A new global committee, supported by Global Risk Strategy, internal economics experts and external economic forecasting
services, will be established to consider and approve the forward-looking macroeconomic assumptions that should be applied,
with the objective of developing unbiased internally coherent economic scenarios for each jurisdiction. This committee will
also be charged with ensuring that ECL allowance meets the IFRS 9 measurement principle for unbiased and probability-
weighted amounts derived by evaluating a range of possible outcomes. The calculation methodologies to meet this principle
and review and challenge structures are in the process of being developed. In addition, local risk committees will review and
challenge the impairment allowances recognised in the individual legal entity’s financial statements.
Fair value through other comprehensive income
For financial assets measured at FVOCI, impairment determined in accordance with the policies and processes outlined above
is recognised in profit or loss. The financial assets are recognised on the balance sheet at fair value so the amortised cost
impairment allowance balance is disclosed as a memorandum item.
IFRS 15 ‘Revenue from Contracts with Customers’
In May 2014, the IASB issued IFRS 15 ‘Revenue from Contracts with Customers’. The original effective date of IFRS 15 has been
delayed by one year and the standard is now effective for annual periods beginning on or after 1 January 2018 with early
application permitted. IFRS 15 provides a principles-based approach for revenue recognition, and introduces the concept of
recognising revenue for obligations as they are satisfied. The standard should be applied retrospectively, with certain practical
expedients available. HSBC has assessed the impact of IFRS 15 and it expects that the standard will have no significant effect,
when applied, on the consolidated financial statements of HSBC and the separate financial statements of HSBC Holdings.
IFRS 16 ‘Leases’
In January 2016, the IASB issued IFRS 16 ‘Leases’ with an effective date of annual periods beginning on or after 1 January 2019.
IFRS 16 results in lessees accounting for most leases within the scope of the standard in a manner similar to the way in
which finance leases are currently accounted for under IAS 17 ‘Leases’. Lessees will recognise a ‘right of use’ asset and a
corresponding financial liability on the balance sheet. The asset will be amortised over the length of the lease and the financial
liability measured at amortised cost. Lessor accounting remains substantially the same as in IAS 17. HSBC is currently assessing
the impact of IFRS 16 and it is not practicable to quantify the effect as at the date of the publication of these financial
statements.
(d) Presentation of information
Disclosures under IFRS 4 ‘Insurance Contracts’ and IFRS 7 ‘Financial Instruments: Disclosures’ concerning the nature and extent
of risks relating to insurance contracts and financial instruments are included in the audited sections of the ‘Report of the
Directors: Risk’ on pages 101 to 226.
Capital disclosures under IAS 1 ‘Presentation of Financial Statements’ are included in the audited sections of ‘Report of
the Directors: Capital’ on pages 227 to 248.

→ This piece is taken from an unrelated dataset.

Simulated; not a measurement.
{"material": "amorphous SiO₂/largely crystalline HfO₂ with an oxide layer of 50% Bi and 50% Rb", "family": "dipole layers between amorphous silica and largely crystalline hafnia", "design": {"dopant": "Rb", "codopant": "Bi", "share": 50}, "added_cations_1e14_per_cm2": {"Bi": 3.63, "Rb": 3.63}, "method": "Learned potentials made this structure. NEP89 quenched the two films, and PET-MAD relaxed them, and then, with every mass set to 25 u, melted the middle of the stack at 5000 K, held it at 3200 K for 4.5 ps, cooled it to 1400 K in 9 ps and then to 100 K, and relaxed it. r²SCAN at 500 eV (PAW, Γ point, dipole correction) then relaxed it for up to 12 steps, towards 0.12 eV/Å. Atoms tagged 0 stayed where the potentials put them, and those tagged 2 moved as one body. The undoped stacks' and crystalline oxides' values were calculated beforehand in the DFT code, with the same PAW files. A threshold shift is the vacuum step of a blank, which is the same stack with a layer of HfO₂, less this stack's.", "check_against_measurements": "This method missed its check: for six elements, differences between mean shifts were 0.32 V off, where 0.25 was allowed and predicting no change gives 0.44. That supports a large change's direction, and not its size. The other quantities are unchecked. No measured shift was compared for Bi. No measured shift was compared for Rb.", "limits": "There is no silicon channel, gate metal or fixed charge, and the layer was put at the interface by hand. The potentials have no explicit long-range electrostatics. PET-MAD's energies favour large dipoles more than r²SCAN's do, so it probably exaggerates differences between layers. The slab's free faces can set its gap. The melt's height is fixed by an assumed volume for each oxide, which the added thickness mostly repeats.", "note": "This is one small glass. Its step scatters from glass to glass by 0.6 to 1.2 V, depending on the layer, so only the mean of many is a prediction. A state's shares are as the DFT code divides it among the atoms, and another division would give other shares.", "zero_of_the_shifts": "The blank only adds HfO₂ to HfO₂, which should shift nothing, yet its vacuum step lies 0.26 ± 0.05 V from that of the stack with no layer, for an unknown cause. So the zero of these shifts is unsure by about that much, and those from the blank were mostly more negative than the measured ones.", "threshold_shift_of_all_cells_V": {"mean": -1.422, "standard_error": 0.084, "cells": 125, "mean_from_the_stack_with_no_layer": -1.171}, "r2SCAN": {"vacuum_step_hafnia_less_silica_eV": -0.683, "slab_gap_eV": 2.933, "highest_filled_state_shares": {"O": 0.93, "Si": 0.03, "Hf": 0.0, "Bi": 0.04, "Rb": 0.0}, "lowest_empty_state_shares": {"O": 0.45, "Si": 0.04, "Hf": 0.02, "Bi": 0.48, "Rb": 0.0}, "threshold_shift_V": -0.778, "largest_force_left_eV_per_angstrom": 1.167, "dopants": {"Bi": {"effective_coordination_number": 4.41, "oxygen_bond_angstrom": 2.302, "share_of_its_oxygens_on_Si": 0.5, "share_of_its_oxygens_on_Hf": 0.56}, "Rb": {"effective_coordination_number": 6.47, "oxygen_bond_angstrom": 3.016, "share_of_its_oxygens_on_Si": 0.8, "share_of_its_oxygens_on_Hf": 0.28}}, "Si_O_Si_bridges": 42, "oxygens_on_one_Si": 13, "O_O_bonds": 0}, "structure_from_the_learned_potentials": {"cell_angstrom": [10.5, 10.5, 29.0], "elements": "O Si O O O O O O O O O O O Si Si Si O O Si Si O O O O Si Si O Si Si O Si O Si O O O O Si O Si Si O O O Si O O O O O Si O O O O O O O Si O Si O Si O O Si Si Si Si O O O Hf O O Hf Hf O O O O O O O O O O O O Hf O O O Hf O Hf O O O O O O Hf O Hf O O Hf Hf Hf O O Hf O O O Hf Hf O O O O Hf O Hf Hf O Hf O Hf O Hf O O Hf Hf O O O Hf O O O Hf Bi Rb Rb Bi O O Rb O O O Rb Bi Bi O O O", "tags": "0110011100010000110011011111000110010011100000101001011000011110001100111112112222211121222111121121222111221121222211221121212211222112221112121111111111111111", "positions_angstrom": [[9.02, 7.674, 5.891], [10.039, 7.46, 11.214], [2.581, 9.352, 12.637], [6.569, 7.898, 8.501], [5.704, 0.952, 7.542], [1.488, 1.145, 16.582], [9.185, 3.538, 12.39], [2.763, 1.802, 9.312], [7.184, 9.766, 5.953], [5.627, 4.313, 5.325], [6.888, 3.154, 7.209], [1.722, 10.119, 10.118], [9.786, 10.264, 5.85], [10.114, 6.482, 6.229], [3.222, 9.884, 6.171], [6.782, 3.162, 5.581], [4.371, 5.322, 12.364], [6.067, 7.446, 12.406], [4.653, 4.762, 6.59], [9.652, 3.538, 5.865], [5.75, 6.034, 10.221], [2.774, 5.606, 10.346], [3.261, 10.345, 7.723], [5.363, 2.412, 9.633], [7.92, 4.01, 13.363], [2.359, 7.048, 9.797], [3.41, 8.236, 10.338], [2.778, 4.793, 11.813], [9.175, 4.836, 8.487], [6.327, 1.685, 5.09], [5.993, 0.391, 6.018], [7.173, 9.808, 10.272], [2.938, 9.614, 11.12], [0.166, 2.249, 5.724], [3.303, 5.57, 6.166], [1.198, 3.949, 11.612], [5.41, 5.811, 7.556], [2.508, 6.942, 6.583], [1.839, 9.354, 17.969], [5.756, 5.897, 11.842], [7.813, 8.699, 9.254], [2.224, 7.022, 8.175], [3.272, 8.268, 6.09], [9.987, 6.098, 7.821], [8.67, 9.215, 6.381], [1.891, 0.118, 5.549], [8.784, 7.833, 10.229], [4.352, 3.371, 7.427], [5.68, 0.561, 14.592], [10.084, 5.055, 5.418], [0.534, 0.724, 6.253], [9.748, 4.21, 9.863], [1.067, 7.062, 5.871], [4.082, 0.394, 11.036], [7.256, 2.617, 13.914], [8.748, 9.251, 8.003], [8.274, 3.358, 5.009], [9.363, 3.619, 7.448], [5.638, 2.512, 8.015], [3.525, 3.171, 11.482], [7.131, 1.268, 14.852], [6.92, 4.902, 12.424], [10.194, 4.44, 11.443], [4.597, 10.316, 5.451], [0.81, 0.624, 7.882], [6.348, 6.304, 8.756], [3.928, 2.04, 10.432], [1.863, 10.065, 16.474], [2.168, 0.381, 8.772], [7.698, 5.417, 8.751], [10.223, 8.392, 12.524], [0.889, 7.468, 10.328], [2.08, 10.088, 19.904], [7.016, 0.853, 19.707], [7.455, 6.118, 19.966], [1.957, 0.821, 23.558], [0.454, 2.475, 17.848], [0.164, 9.341, 20.218], [3.706, 7.22, 23.99], [3.706, 10.026, 23.93], [7.204, 10.028, 23.938], [7.208, 1.97, 23.988], [3.706, 4.777, 23.936], [7.187, 8.863, 20.285], [7.302, 3.553, 20.309], [5.45, 6.21, 18.426], [8.946, 4.824, 21.982], [3.705, 8.898, 20.336], [8.955, 7.545, 22.174], [8.955, 0.823, 23.56], [5.455, 10.072, 21.977], [3.698, 3.942, 20.29], [9.291, 1.456, 18.645], [5.325, 10.141, 19.828], [5.594, 8.997, 18.168], [1.956, 6.071, 23.563], [0.051, 6.249, 20.141], [8.156, 4.082, 17.948], [8.945, 10.072, 21.976], [2.105, 5.72, 13.044], [7.204, 4.779, 23.944], [5.455, 4.823, 21.981], [5.457, 0.822, 23.562], [0.261, 6.382, 15.998], [5.698, 4.836, 19.802], [0.008, 4.713, 18.218], [3.706, 1.968, 23.988], [0.207, 3.408, 22.462], [7.272, 2.344, 18.339], [1.69, 4.892, 19.745], [1.954, 4.819, 21.98], [8.317, 4.883, 14.648], [3.708, 8.657, 22.459], [1.957, 2.293, 22.171], [5.456, 7.544, 22.177], [1.954, 10.068, 21.975], [5.216, 10.118, 16.417], [9.076, 4.838, 19.816], [0.204, 10.027, 23.928], [0.207, 7.22, 23.988], [3.373, 9.746, 15.897], [10.29, 3.218, 16.1], [0.207, 8.656, 22.458], [0.803, 9.338, 15.479], [7.206, 3.413, 22.465], [8.802, 10.219, 19.736], [7.208, 7.221, 23.991], [3.707, 3.408, 22.462], [0.156, 3.525, 20.362], [9.366, 5.001, 16.408], [0.208, 1.968, 23.987], [8.955, 6.074, 23.565], [5.458, 2.295, 22.176], [8.175, 6.688, 17.121], [6.983, 7.511, 18.559], [5.457, 6.072, 23.566], [8.956, 2.296, 22.174], [0.205, 4.778, 23.933], [2.228, 3.564, 18.153], [3.622, 2.306, 18.936], [2.305, 6.385, 18.616], [1.956, 7.542, 22.173], [3.831, 0.962, 20.389], [7.206, 8.662, 22.462], [8.628, 8.775, 15.86], [5.778, 6.007, 15.501], [0.358, 1.413, 13.966], [1.416, 7.796, 13.8], [5.436, 3.304, 18.464], [8.54, 9.17, 18.037], [9.245, 1.391, 9.725], [4.69, 0.825, 17.99], [6.526, 8.686, 15.778], [9.785, 5.964, 11.772], [2.41, 4.662, 15.655], [6.207, 9.508, 12.208], [0.549, 7.358, 18.15], [8.324, 0.219, 14.53], [1.691, 1.36, 19.171], [7.047, 1.515, 16.489]]}, "structure_after_r2SCAN": {"cell_angstrom": [10.5, 10.5, 29.0], "elements": "O Si O O O O O O O O O O O Si Si Si O O Si Si O O O O Si Si O Si Si O Si O Si O O O O Si O Si Si O O O Si O O O O O Si O O O O O O O Si O Si O Si O O Si Si Si Si O O O Hf O O Hf Hf O O O O O O O O O O O O Hf O O O Hf O Hf O O O O O O Hf O Hf O O Hf Hf Hf O O Hf O O O Hf Hf O O O O Hf O Hf Hf O Hf O Hf O Hf O O Hf Hf O O O Hf O O O Hf Bi Rb Rb Bi O O Rb O O O Rb Bi Bi O O O", "tags": "0110011100010000110011011111000110010011100000101001011000011110001100111112112222211121222111121121222111221121222211221121212211222112221112121111111111111111", "positions_angstrom": [[9.02, 7.674, 5.891], [10.057, 7.301, 11.183], [2.547, 9.328, 12.546], [6.569, 7.898, 8.501], [5.704, 0.952, 7.542], [1.558, 0.937, 15.924], [9.322, 3.28, 12.146], [2.787, 1.798, 9.3], [7.184, 9.766, 5.953], [5.627, 4.313, 5.325], [6.888, 3.154, 7.209], [1.741, 10.056, 10.074], [9.786, 10.264, 5.85], [10.114, 6.482, 6.229], [3.222, 9.884, 6.171], [6.782, 3.162, 5.581], [4.555, 5.206, 12.295], [6.547, 7.058, 12.438], [4.653, 4.762, 6.59], [9.652, 3.538, 5.865], [5.645, 6.079, 10.147], [2.889, 5.56, 10.322], [3.261, 10.345, 7.723], [5.411, 2.396, 9.622], [7.923, 3.781, 12.864], [2.43, 7.004, 9.793], [3.461, 8.203, 10.293], [2.952, 4.673, 11.732], [9.175, 4.836, 8.487], [6.327, 1.685, 5.09], [5.993, 0.391, 6.018], [7.347, 9.698, 10.346], [2.984, 9.588, 11.071], [0.166, 2.249, 5.724], [3.303, 5.57, 6.166], [1.337, 3.839, 11.461], [5.41, 5.811, 7.556], [2.508, 6.942, 6.583], [1.956, 9.168, 17.367], [5.922, 5.752, 11.689], [7.861, 8.632, 9.27], [2.224, 7.022, 8.175], [3.272, 8.268, 6.09], [9.987, 6.098, 7.821], [8.67, 9.215, 6.381], [1.891, 0.118, 5.549], [8.872, 7.681, 10.142], [4.352, 3.371, 7.427], [5.5, 0.589, 14.233], [10.084, 5.055, 5.418], [0.534, 0.724, 6.253], [9.828, 4.171, 9.777], [1.067, 7.062, 5.871], [4.083, 0.368, 10.971], [7.078, 2.467, 13.292], [8.748, 9.251, 8.003], [8.274, 3.358, 5.009], [9.363, 3.619, 7.448], [5.638, 2.512, 8.015], [3.643, 3.08, 11.499], [7.026, 1.123, 14.184], [7.063, 4.578, 11.756], [10.336, 4.292, 11.321], [4.597, 10.316, 5.451], [0.81, 0.624, 7.882], [6.348, 6.304, 8.756], [3.982, 1.958, 10.401], [1.829, 9.844, 15.881], [2.168, 0.381, 8.772], [7.698, 5.417, 8.751], [10.191, 8.187, 12.525], [0.966, 7.351, 10.395], [2.261, 9.93, 19.218], [7.173, 0.578, 18.931], [7.618, 5.85, 19.263], [2.116, 0.568, 22.818], [0.575, 2.304, 17.207], [0.326, 9.032, 19.475], [3.865, 6.966, 23.25], [3.865, 9.774, 23.19], [7.364, 9.775, 23.198], [7.367, 1.717, 23.249], [3.866, 4.524, 23.196], [7.293, 8.619, 19.57], [7.487, 3.283, 19.572], [5.509, 5.983, 17.849], [9.105, 4.571, 21.242], [3.86, 8.697, 19.592], [9.114, 7.292, 21.434], [9.114, 0.57, 22.82], [5.614, 9.819, 21.237], [3.865, 3.695, 19.542], [9.469, 1.152, 17.953], [5.472, 9.907, 19.09], [5.71, 8.725, 17.42], [2.116, 5.818, 22.823], [0.226, 6.02, 19.57], [8.443, 3.796, 17.285], [9.104, 9.819, 21.236], [2.291, 5.383, 13.082], [7.363, 4.526, 23.204], [5.614, 4.57, 21.241], [5.616, 0.569, 22.822], [-0.034, 6.431, 15.122], [5.857, 4.545, 19.103], [0.186, 4.758, 17.485], [3.865, 1.714, 23.248], [0.366, 3.155, 21.722], [7.475, 2.072, 17.598], [1.906, 4.692, 19.034], [2.113, 4.566, 21.24], [8.183, 4.644, 14.182], [3.867, 8.404, 21.719], [2.116, 2.04, 21.431], [5.616, 7.291, 21.437], [2.113, 9.815, 21.235], [5.116, 9.754, 15.717], [9.245, 4.624, 19.127], [0.363, 9.774, 23.188], [0.366, 6.966, 23.248], [3.265, 9.392, 15.213], [10.481, 3.062, 15.432], [0.366, 8.403, 21.718], [0.628, 9.104, 15.095], [7.365, 3.16, 21.725], [8.942, 9.933, 18.986], [7.367, 6.968, 23.251], [3.866, 3.155, 21.722], [0.328, 3.284, 19.527], [9.471, 4.764, 15.71], [0.367, 1.715, 23.247], [9.114, 5.821, 22.826], [5.618, 2.042, 21.436], [8.066, 6.442, 16.376], [7.053, 7.252, 17.932], [5.616, 5.82, 22.826], [9.116, 2.043, 21.434], [0.364, 4.525, 23.193], [2.374, 3.382, 17.408], [3.78, 2.096, 18.169], [2.485, 6.296, 18.108], [2.115, 7.289, 21.433], [4.008, 0.77, 19.643], [7.365, 8.409, 21.722], [8.711, 8.19, 15.191], [5.401, 5.714, 15.045], [0.114, 0.646, 13.053], [1.51, 7.452, 13.656], [5.635, 3.053, 17.7], [8.673, 8.803, 17.359], [8.803, 1.455, 9.61], [4.805, 0.574, 17.233], [6.442, 8.563, 14.773], [9.899, 5.787, 11.751], [2.656, 2.867, 14.313], [6.353, 9.18, 12.386], [0.651, 7.183, 17.72], [7.903, 0.012, 13.411], [1.863, 1.196, 18.471], [7.434, 1.338, 15.727]]}, "run_times": ["melt and quench of 2 cells with the learned potential PET-MAD, 64 runs (160 atoms): 1,852 to 6,949 s each on 4 vCPUs (AMD EPYC, Intel Xeon).", "r²SCAN relaxation, 125 runs (160 atoms): 99 to 931 s each on 16 vCPUs (AMD EPYC, Intel Xeon).", "HSE06 single point, 3 runs (160 atoms): 389 to 431 s each on 16 vCPUs (AMD EPYC)."]}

Disclosures relating to HSBC’s securitisation activities and structured products are included in the audited section of ‘Report
of the Directors: Risk’ on pages 101 to 226.
In accordance with HSBC’s policy to provide disclosures that help investors and other stakeholders understand the Group’s
performance, financial position and changes thereto, the information provided in the Notes on the Financial Statements and
the Report of the Directors goes beyond the minimum levels required by accounting standards, statutory and regulatory
requirements and listing rules. In particular, HSBC provides additional disclosures having regard to the recommendations of
the Enhanced Disclosures Task Force report ‘Enhancing the Risk Disclosures of Banks’ issued in October 2012 and ‘Impact of
Expected Credit Loss Approaches on Bank Risk Disclosures’ issued in December 2015. The report aims to help financial
institutions identify areas that investors had highlighted as needing better and more transparent information about banks’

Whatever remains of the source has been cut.